After three days at sea we arrived at Melbourne, Australia on February 8. Melbourne (pronounced “Mel’-bun,” to our surprise) is the capital of the province of Victoria & the second largest city in Australia with a population in excess of 4 million. It was founded in 1835. Of course, Aboriginal people had populated the area for 30 or 40 thousand years before that, having mostly walked from Southeast Asia because the oceans were much lower then. The Aborigines were progressively dispossessed of their land in the region over the first 5 to 10 years after settlement by Europeans.
In 1851 there was a gold rush in Victoria & by the 1880’s Melbourne was one of the largest & richest cities in the world. In 1901 it became the temporary capital of the new Australian federation, but after years of competition with Sydney for that role the capital was moved to Canberra in the 1920’s, halfway between Sydney & Melbourne.
The harbor is a few miles from downtown so we took the bus in ($14 Australian to ride all day). The bus let us off just across the Yarra River from the central business district, so we walked across the bridge into town. The weather was gray & overcast, but we hoped it would improve at it has done many times on this trip.
Perhaps the most distinctive characteristic of Melbourne is the combination of soaring glass skyscrapers and elaborate Victorian stone buildings of the late 19th century. The proliferation of monumental Victorian buildings in the 1880s and 90s was a direct result of the excessive flow of money into the city from the gold rush. We came upon three of the best examples immediately upon crossing the bridge. First, Flinders Street Station was built in 1909 and was the busiest commuter rail station in the world during the 1920’s. It is still bustling and “under the clocks” at the station is one of the commonest meeting places in the city.
Second, across the street from the station is St. Paul’s (Anglican) Cathedral, with soaring steeples and a beautiful interior of alternating colored stone stripes. It was built in 1891.
Next to the cathedral is the Town Hall, a massive building completed in 1870. Its entrance doors display the four images on the city coat of arms . . . a whale, a ship, a bull & a sheep, representing the area’s economy. Across the street was an imposing building of a later vintage that is part of Victoria University.
We walked on to the State Library of Victoria. Built in 1856, it is one of the oldest cultural institutions in Australia and has more than 2 million books in its collection. Its domed, multi-story main reading room is quite impressive.
There was another reading room with skylight & lots of glass & a separate chess room with chess tables & one of the world’s most extensive collections of chess books. Also here are some architectural details.

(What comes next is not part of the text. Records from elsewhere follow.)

Calculated properties

Compound, Method, Remark, Computed insulator gap [eV]
InYO3/GaN interface, dielectric-dependent PBE0, a learned potential made the glass, 4.014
| crystal | symmetry | functional | result |
|---|---|---|---|
| ThMn12-type YFe12 | - | r2SCAN meta-GGA | magnetic moment per atom 2.34 μ_B/atom |
| La2AgAu4Al3 | P-4m2 | r2SCAN meta-GGA | interband ε_2 at 3 eV 6.4; interband ε_2 at 5 eV 7.2 |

The museum we most wanted to see is closed on Mondays (naturally), so we decided to walk up to the Melbourne Museum, a very modern building of recent vintage said to be the largest museum in the Southern Hemisphere. It has a vast collection, but we mostly just wanted to see their Aboriginal collection, so we were happy that they waived the $14 per person admission for seniors, even if you aren’t Australian. This made us feel better about the limited time we had to spend there. There was a lot of interest in the Aboriginal collection, both artifacts and narration. On the way out we noticed hanging from the ceiling an important old airplane, which may have been the first one built in Australia (we can’t remember).
Near the museum is the Royal Exhibition Building, erected for the International Exhibition of 1880. This is also where Australia’s first parliament met in 1901. There was a big sign on one side advertising that you could rent it for your wedding or other function, and there were similar signs on other grand old buildings, like the Town Hall. It seemed strange to us, but I guess business is business. It’s not as bad as naming baseball stadiums after the corporation that bids the most.

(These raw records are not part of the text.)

formula & space group & case & theory & remark & result \\
\hline
NaLiGa2Te4 & P-421m & - & PET-MAD-S 1.6 (machine-learned potential) & doubtful: it relaxed to a cell whose proportions differ from the given one's by over 8% & formation energy per atom -0.63 eV atom⁻¹ \\
Sr2Cl2BrI & R3m & +3.6% biaxial strain in the (0001) plane, other dimensions held & DFT (PBE) & - & harmonic mean of the directional hole effective masses 1.803 m0; energy difference ΔE with respect to the unstrained lattice 13.20 meV atom⁻¹; average in-plane normal stress (+ tensile, − compressive) 1.611 GPa \\
BiLiSe6Zr2 & Pmm2 & - & DFT-LDA & doubtful: the gap is so narrow that the bands may be inverted & conduction-band effective mass 0.59 m0 \\
BaO6PbSnZr & Pmm2 & - & SevenNet-l3i5 (machine-learned potential) & - & lowest ω_opt(Γ) (< 0 if imaginary) -60.75 cm^-1 \\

We walked back downtown to the Supreme Court to see our second library of the day. It seemed to take forever to get though the metal detectors at the entrance, only to find that we were required to leave our cameras with the guard. This we duly did, & walked in and looked around the lovely round domed library inside the court. When we came back the guard told us that only cameras were forbidden & it was OK to photograph with your phone! So back we went and made the photograph below. When we returned to take our leave it appeared that lunchtime was over because there was a line of people waiting to enter the court. Rick was the only barrister there who wasn’t wearing the British style black uniform with a fluffy white collar (actually, they probably wouldn’t have believed Rick was a lawyer, dressed in his t-shirt, cargo pants & baseball hat).

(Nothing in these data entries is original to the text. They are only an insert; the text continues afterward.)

Simulation summary

## CsTiBr3 (P6_3/mmc, hexagonal)
revPBE results
net magnetization: 0.30 Bohr magnetons per atom

## CsTlCl3 (Fm-3m)
vdW-DF2 results
V/N: 38.2 A^3/atom

## SrCd2S3 (Cmmm, orthorhombic)
LAK results
remark: doubtful: it includes the strain energy of another functional's geometry
formation energy: -1.10 eV atom⁻¹

## Fe4Ni (R-3m, rhombohedral)
SevenNet-0 (machine-learned potential) results
V/N: 11.1 A^3/atom

## Sb2Te3 (C2/c, monoclinic), at 2 gigapascals
DFT (LDA) results
remark: doubtful: it includes the strain energy of another functional's geometry
enthalpy relative to the R-3m phase: 87.19 meV atom⁻¹

## ZnCdGeSiO6 (R3, rhombohedral), ε_[0001] = +1%, uniaxial
DFT-r2SCAN results
V/N: 10.3 A^3/atom

## TaMoCo6 (P4/mmm, tetragonal)
DFT-r2SCAN results
remark: doubtful: it includes the strain energy of another functional's geometry
formation energy: 0.05 eV atom⁻¹

## NaLiSO (P3m1, trigonal)
r2SCAN0 results
calculated energy gap: 2.40 eV

## Co3NiGeSi3 (R3, rhombohedral), +1% isotropic strain within the (0001) plane
revTPSS results
N(E) within ~0.2 eV of EF: 0.390 states/eV per atom

## Co10NiCu (P3m1, trigonal)
DFT (LDA) results
remark: doubtful: it includes the strain energy of another functional's geometry
formation energy: 0.06 eV atom⁻¹

## SnO2 (P6_3mc, hexagonal)
PBE+D3 results
V/N: 13.1 A^3/atom
measured: SnO2 (P42/mnm): volume 11.91 Å³/atom (diffraction)

## WMo3S6Se2 (Pmm2, orthorhombic), sheared by +1.2% between the [100] and [001] axes
HSE06@PBE results
calculated energy gap: 1.35 eV

## HfSi3C4 (R3m)
PET-OMAD-S+D3(BJ) (machine-learned potential) results
V/N: 11.4 A^3/atom

## W6Mo (Fmmm, orthorhombic)
DFT-PBEsol results
longest W–X distance (X = first-shell neighbor): 2.736 Å

## ZrMoSiGe (Pmmm, orthorhombic), at 12 gigapascals
DFT-PBE results
N(E) within ~0.2 eV of EF: 0.535 states/eV per atom
average vF: 5.588 10⁵ m/s

## L12 Pt3Sn, at 2 gigapascals
DFT-PBEsol results
V/N: 16.0 A^3/atom
measured: Pt3Sn (Pm-3m) at ambient pressure: volume 16.00 Å³/atom (diffraction)

## Ba2BiTaO6 (R-3), +1% uniaxial strain along [1-100]
DFT-PBE results
remark: doubtful: the cells may differ in a second way, such as a distortion that only some of them made, so their differences needn't come from the stated change
lattice parameter c: 14.86 Å
density: 7.817 g cm⁻³
average nearest-neighbor distance ⟨dNN⟩: 2.190 Å
shortest bond length from Bi to its first coordination sphere: 2.369 Å
longest Bi–X distance (X = first-shell neighbor): 2.375 Å
strain averaged over the two transverse directions: -0.406 %

## wurtzite CdSe (P6_3mc, hexagonal), sheared by +0.75% between the [11-20] and [1-100] axes
PET-OMat-S (machine-learned potential) results
remark: without LO-TO splitting
highest Γ-point phonon frequency: 174 cm-1

## Cu2Al2Se3Te (C2, monoclinic), ε_[100] = +1.6%, uniaxial
TASK results
calculated direct gap Eg,dir: 1.909 eV

## ordered Hf0.75Zr0.25O2 (P1, triclinic), P1 atomic arrangement with 41% mixed pairs
MACE-MPA-0 (machine-learned potential) results
formation energy: -3.68 eV atom⁻¹

## NiBrI (R3m)
MACE-MPA-0+D3(BJ) (machine-learned potential) results
shear modulus (VRH average): 12.06 GPa
VRH Young's modulus: 30.71 GPa
elastic stiffness coefficient c11: 67.79 GPa
elastic stiffness coefficient c12: 26.43 GPa
elastic stiffness coefficient c13: 4.75 GPa
elastic stiffness coefficient c33: 26.45 GPa

## SnIn2Se4, 2D sheet
DFT-PBE results
calculated energy gap: 0.00 eV

## HfSiC2 (P6_3mc, hexagonal)
HSE06@PBE results
calculated direct gap Eg,dir: 1.794 eV

## Sb2S3 (C2/m, monoclinic)
PBE+D3(BJ) results
V/N: 23.8 A^3/atom
measured: Sb2S3 (Pnma): volume 24.33 Å³/atom (225 K, diffraction)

There were some other miscellaneous things. On Flinders Street were a number of tall poles with designs on them, some Aboriginal and some not. They didn’t seem to have lights at the top, or any other obvious function, so maybe they are just decorative. On the same street was a statue of (surprise) Matthew Flinders. While he is not well known outside of Australia, here he is a hero somewhat akin to the Founders in the U.S. He was the first to circumnavigate Australia, mapping much of its coastline for the first time, and he was also the first to call it Australia (it had been called New Holland up to that time). More on him in a future episode. We walked through the Royal Arcade, a shopping mall built in 1869 and Melbourne’s oldest existing arcade.
By now it was getting late (& we were getting hot & tired), so we walked back across the river to catch the bus back to the port. It was much sunnier now & the river and the newer development along its shore were brightly lit.
We sailed away from Melbourne in late afternoon, feeling that we had seen quite a lot in only one day but that there was still quite a lot of interesting places to see on our (hopefully) next visit.